Saul,
I think you will find this discussion comes up quite a bit in both the SA and RB boards. The primary request tends to be to adjust the reporting/marketing that is done to reflect percentage gains across different time periods versus just the recommendations as a whole from the beginning. I certainly see value in that myself, but as you, Huddaman, and many others have done, the numbers are all public for SA subscribers to do the math themselves and see where the majority of the gains are coming from. This can also be done with your portfolio as well as you have been quite generous to share that with us on your board. But it certainly complicates things when you are a company selling services and presenting the numbers in the most positive light for marketing purposes comes into play.
I definitely agree with you that it seems unrealistic that an individual would let DIS alone become such a large percentage of their portfolio. I think the point behind the article and the math is that they would be better off if they did even though the risk would be off the charts. The same might be true with your stocks as well if you could stomach the risk over that long a period of time. I for one could not and would tend to trim by best along the way to “adjust my risk”, but is that right? I think so because it lets me sleep at night, but sometimes it does feel like you have to limit your own performance to adjust away from concentration risk.

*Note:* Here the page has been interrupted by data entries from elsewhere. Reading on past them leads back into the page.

We take the ML-estimated κ_L of CaAs2Au4 to be 0.9 W m⁻¹ K⁻¹. We take the ML-estimated κ_L of orthorhombic Y3Ir3.4Rh0.6Sn4 [Immm] to be 3.1 W m⁻¹ K⁻¹. We take the ML-estimated κ_L of Cu0.004Ag0.006Bi2Te2Se to be 0.8 W m⁻¹ K⁻¹.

Surrogate-model predictions (not calculations)

ML-r2SCAN run on ZnCa(CO3)2 in P321 (remark: without LO-TO splitting) finished: highest Γ-point phonon frequency = 1475 1/cm
ML-HSE06 run on SrNiP2O7 in P21/c (remark: without LO-TO splitting) finished: highest Γ-point phonon frequency = 1244 1/cm
ML-r2SCAN run on PbAl2O4 in Cmcm (remark: without LO-TO splitting) finished: highest Γ-point phonon frequency = 924 1/cm
ML-HSE06 run on titanium niobium selenide (TiNb2Se7) in Amm2 (remark: without LO-TO splitting) finished: highest Γ-point phonon frequency = 342 1/cm
ML-r2SCAN+U run on lithium manganese fluoride (Li5MnF8) in Cmmm (remark: without LO-TO splitting) finished: highest Γ-point phonon frequency = 606 1/cm
ML-PBE0 run on strontium lutetium tantalum oxide (Sr2LuTaO6) in R-3m (remark: without LO-TO splitting) finished: highest Γ-point phonon frequency = 870 1/cm
ML-r2SCAN run on calcium copper oxide (Ca3Cu2O5) in Immm (remark: without LO-TO splitting) finished: highest Γ-point phonon frequency = 615 1/cm
ML-r2SCAN run on MoIrP8 in P-31c (remark: without LO-TO splitting) finished: highest Γ-point phonon frequency = 482 1/cm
# Properties predicted by machine learning for real and hypothetical materials

formula & space group & case & method & surface energy [J m⁻²] \\
\hline
(010) BaIr2In3 surface & Cmcm & - & ML-r2SCAN+rVV10 & 1.04 \\
(110) Zr6Ta2O17 surface & Ima2 & - & ML-r2SCAN meta-GGA & 1.25 \\
CeRu4P12 & Im-3 & (110) surface & ML-r2SCAN meta-GGA & 1.64 \\
Zr3ScCr4Ge4H8 & P63/mmc & (0001) surface & ML-DFT (PBEsol) & 1.64 \\
PdTi2Se4 & C2/m & (10-1) surface & ML-r2SCAN meta-GGA & 0.30 \\
(100) Ni7Ge3 surface & C2/m & - & ML-r2SCAN meta-GGA & 1.63 \\
(103) vanadium trioxide surface & Immm & - & ML-r2SCAN+U & 1.28 \\
N & Imma & (011) surface & ML-r2SCAN+D4 & 0.03 \\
Values estimated by a neural network for known or invented materials.

WSeS (P63mc)
functional: ML-r2SCAN+rVV10 and r2SCAN
highest piezoelectric d constant for shear deformation: 1.90 pC/N

Ni7Ga7Mg38Lu5 (Imm2)
functional: ML-DFT-r2SCAN
density of states at the Fermi energy: 0.373 per eV per atom

Fe4Rh6PtLa2 (R-3m)
functional: ML-DFT-r2SCAN
mass per unit volume: 10.2 g/cm^3

Ni3Cu2Si2 (R3m)
functional: ML-DFT-r2SCAN
elastic constant C11: 301 GPa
crystal	symmetry	system	method	electron affinity [eV]
AgBa3IrO6	P1	(1 0 -1) slab, from the bulk band edges	ML-r2SCAN	2.41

Compound & Space group & Theory & Result \\
\hline
SrAl2SiO6 & C2/c & ML-r2SCAN meta-GGA & sound velocity v_T (shear mode) 3.2 km/s \\
Ba3SrSb4Ir8Au4 & P2/m & ML-r2SCAN meta-GGA & elastic modulus c44 38 GPa \\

Estimates, from a fitted model

Table. ML-estimated index of refraction.
Sr(HO)2, 1.58
rhombohedral aluminum chromium oxide Al1.9Cr0.1O3 (R-3c), 1.80
RbGd(TeO4)2, 1.85
BaSiSO5, 1.66
La11Sc3Se3O18, 2.21
cadmium bromide CdBr, 2.17
LiPr4AsH2O10, 1.92
RbAgCO3, 1.71
monoclinic SnSeO3 (P21/m), 2.01
Na2Co2(SI4)3, 2.43
PNiF7, 1.36
CsCr(GeO3)2, 1.83
B0.85La0.15P3O9, 1.57
Sr2SO5, 1.64
ytterbium zinc oxide Yb2ZnO4, 1.95
La2TiO4(CO3), 2.02
Ca1.03Mn0.8064Ba0.0336Mg0.115Fe0.015C2O6, 1.68
BaHfGe2O7, 1.78
Mn3TiO4F2, 2.01
K4S5O17, 1.49
Ba2EuH7 (P21/c), 2.31
Mg2WI4Cl6, 2.16
BaMg(SiS3)2, 2.17
potassium beryllium tantalum sulfide KBe4TaS7, 2.31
Learned estimates of DFT results

We ran ML-DFT-r2SCAN on orthorhombic Cd4PdSr in Pmma, no. 51 and found that its enthalpy of formation is -0.37 eV per atom.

Estimates, from a fitted model

For each compound: ML-estimated c lattice parameter [Å]; ML-estimated formation enthalpy [eV/atom]
Al0.1Ga0.9 (R-3m, #166) is 10.2 -0.06
Pd1 Sm1 Zn1 (P-62m, #189) is 3.83 -0.72
B5 Ca3 O15 Sc3 (P63mc, #186) is 10.1 -3.3
Na1.5Al0.98Si0.5Ga0.014 (P4/nmm, #129) is 10.9 -0.13
LiSr9CoP7O28 (R3c) is 14.3 -3.1
SiAg6S0.98Se0.02O8 (I41/amd, #141) is 10.2 -1.1
F6 Na1 Pt1 (R-3, #148) is 11.6 -1.8
Ba1 In4 (I4/mmm, #139) is 13.1 -0.40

# Output of a DFT surrogate for materials that may not exist (not first-principles results)

| formula | symmetry | system | functional | remark | result |
|---|---|---|---|---|---|
| AgScCl₄ (silver scandium chloride) | No. 10 | - | ML-r²SCAN+rVV10 shifted to the HSE06 gap | - | birefringence at 589 nm 0.144 |
| Y3Mg2Cu6Ag18N15 | P-1 | - | ML-r²SCAN | - | mean interband ε2 from 800 to 2500 nm 10.0 |
| Mg6Al | I4/mmm | - | ML-r²SCAN | - | colour CIELAB (L*) 95.9 |
| Ag₄P₂S₇ | No. 15 | F-for-S substitution (F_S), Δμ at the growth limit of lowest defect ΔHf | ML-r²SCAN with HSE06 band edges | further charges may be stable | formation energy with Fermi level at valence band top (charge 0) 1.55 eV |
| Li₅Mg₂BiAs₄ (lithium magnesium bismuth arsenide) | No. 2 | - | ML-r²SCAN shifted to the HSE06 gap | - | refractive index at 589 nm (along c) 3.77 |
| Hg₃(SO₄)F | No. 215 | - | ML-r²SCAN | - | electron polaron mass 0.83 m_e |
| La₂AuGa intermetallic | No. 123 | - | ML-r²SCAN | - | colour CIELAB (L*) 83.1 |
| ScPt₅Si (scandium platinum silicide) | No. 123 | - | ML-r²SCAN | - | universal anisotropy index 0.38 |
| C₁₁H₁₂O₂S₂ | No. 4 | - | ML-r²SCAN+rVV10 shifted to the HSE06 gap | - | refractive index at long wavelengths 1.79 |
| Ti₄Zr₂Pd₃ intermetallic | No. 12 | - | ML-r²SCAN | - | net moment 0.001 μB/atom |
| Rb₂ZnAs₄N₈ | No. 29 | - | ML-HSE06 | - | estimated least direct gap 3.61 eV |
| Rb2CeBr2Cl4 | C2/m | - | ML-r²SCAN+rVV10 | - | estimated least direct gap with spin-orbit coupling 1.51 eV |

Machine-learning estimates for known or invented materials (not calculations):

* BaSc₃In in P2₁/c, no. 14, neutral missing indium atom (v_In), In-rich regime: ML-r²SCAN formation energy 2.54 eV
* crystalline TaZrN₂/HfO₂ interface: ML-r²SCAN (remark: a learned potential made the glass) unrelaxed work of separation 1.23 J/m²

Your portfolio is a great example I think. You are more concentrated than many others since you have great confidence in your ability to analyze companies. And you are sharing that here with us on your board. But I would guess that early in your investing career, you were not as confident while you were building your knowledge and diversified much more to lower your risk. I think I have read you have adjusted the number of companies down in your own portfolio over the years down to what you have now as your experience has grown. I want to get there myself, but it feels like that is a progression. I started with just index funds and eased into individual stocks. I am diversified broadly right now creating my own “index fund” from the TMF universe, but that is not likely to perform as well as your more concentrated and well researched portfolio. Over time I will gain more confidence about how to better analyze companies and greater concentration will occur.
But getting back to the original point. SA and RB are idea services first and foremost. Not portfolios. The marketing certainly hints that they are portfolios in some way, but people can do very well or very poorly based on their own choices from the SA/RB ideas. TMF could absolutely do better I think with decision making on when to sell and how long to hold ideas that are not panning out, but I do like that they track their ideas for a long period of time as you can learn quite a bit from their mistakes as well.
Thank you for asking these questions and presenting your views on portfolio management as well. Very helpful board and discussion.